Updates to Interest Rates in the Civil and Commercial Code

As part of an initiative to assist debtors and borrowers struggling to service their debts, on 10 April 2021 The Emergency Decree amending the Civil and Commercial Code B.E 2564 (2021) was announced to reflect Thailand’s current economic climate and the capabilities of its debtors and creditors. The provisions focus on lowering the standard interest rate, default rate, as well as interest charging and calculations.

These amendments are effective as of 11 April 2021, any default or interest arising after this date, notwithstanding if the agreement was entered into before the Emergency Decree was enacted, are subject to the amendments.

Three key changes brought in by the amendments

1.   The first change revises the statutory interest rate under s 7 from the previous 7.5% per annum to 3% per annum. This rate is applicable in all circumstances where interest is payable, with the exception of the rate being fixed in an agreement or by an express provision of law. The statutory interest rate is subject to review by the Ministry of Finance every three years and can be amended by royal decree.

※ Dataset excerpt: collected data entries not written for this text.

First-principles data

K4ScTaCl12 [R-3m] by PBEsol => hole mass (harmonic mean over directions) 2.056 m_e
Pb4CdSe3Te2 [Cm] by PBE => hole mass (harmonic mean over directions) 0.296 m_e, shear modulus (Hill average) 13.40 GPa, Young's modulus (Hill average) 36.38 GPa, Poisson's ratio (Hill average) 0.357, longitudinal speed of sound in a polycrystal 2.789 km/s
ZrSnGe4Si2O16 [Cm], -1.6% strain applied along the [001] axis by r2SCAN => hole mass (harmonic mean over directions) 1.476 m_e, energy relative to the unstrained cell 2.697 meV/atom, uniaxial stress, positive in tension -5.120 GPa
CdBiS2Cl, freestanding sheet by PBEsol => hole mass (harmonic mean over directions) 0.436 m_e
YSc2AlN4 [P4/mmm] by PBE (remark: doubtful: the gap is so narrow that the bands may be inverted) => hole mass (harmonic mean over directions) 0.351 m_e
ScAl3N4 [P3m1] by PBE => hole mass (harmonic mean over directions) 1.362 m_e
MgZnSi2O6 [R3], +1% biaxial strain parallel to (10-10) by PBEsol (remark: doubtful) => hole mass (harmonic mean over directions) 2.463 m_e
HfZrO4 [P-4m2] by vdW-DF-C09 (remark: doubtful) => hole mass (harmonic mean over directions) 1.579 m_e
Na2LaYO4 [C2/m], -3% [100] uniaxial strain, lateral dimensions fixed by PBEsol => hole mass (harmonic mean over directions) 1.422 m_e, energy relative to the unstrained cell 4.221 meV/atom, uniaxial stress, positive in tension -3.091 GPa
Hf3ZrS5Se3 [Pm], +4.5% [100] uniaxial strain, lateral dimensions fixed by PBE+D3(BJ) => hole mass (harmonic mean over directions) 0.296 m_e, energy relative to the unstrained cell 17.53 meV/atom, uniaxial stress, positive in tension 5.422 GPa
RbNaAu6S4 [Cm] by PBEsol => hole mass (harmonic mean over directions) 1.823 m_e
scheelite-type HfGeO4 by RPBE (remark: doubtful) => hole mass (harmonic mean over directions) 1.477 m_e
SnMgSiGeN4 [Cm] by LDA (remark: doubtful) => hole mass (harmonic mean over directions) 0.622 m_e
CaH12O6Br2 [P321], +1% [0001] uniaxial strain, lateral dimensions fixed by LAK (remark: doubtful) => hole mass (harmonic mean over directions) 1.382 m_e
MgHgIn4S8 [F-43m], +1.5% biaxial strain parallel to (110) by r2SCAN => hole mass (harmonic mean over directions) 1.069 m_e, energy relative to the unstrained cell 4.054 meV/atom, mean in-plane stress, positive in tension 1.840 GPa
MgCdGa4O8 [F-43m] by LDA (remark: doubtful) => hole mass (harmonic mean over directions) 3.175 m_e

2.   The second change concerns default rates under s 224 of the CCC. Previously, where there was a default on a payment, a creditor would automatically charge a default rate of 7.5% (or higher if there were established legal grounds to do so). The new statutory default interest rate sits at 5% per annum. This amount is calculated from the amended 3% per annum statutory interest rate under s 7, with an added-on rate of 2%. The default rate is in part based on the statutory interest rate and will therefore change along with s 7.

3.   Finally, the newly enacted s 224/1 provides that where a debtor fails to make an instalment payment, a creditor is entitled to the default interest based only on the amount of the default instalment. This precludes creditors from being able to claim a default interest on the whole amount of an unperformed obligation. Any agreement seeking to exclude or vary this provision is null and void.


While the s 7 and s 224 amendments are undoubtedly a positive initiative to reduce the high interest rates previously imposed on debtors, it is unlikely that the amendments will have a major effect. The statutorily imposed standard interest rate and default interest rate are not applicable where an agreement or provision of law provides otherwise. This has effectively given parties the ability to “contract out” of the statutory rate and impose higher standard and default interest rates. Therefore, it is likely that these amendments will only have an impact on small financing transactions.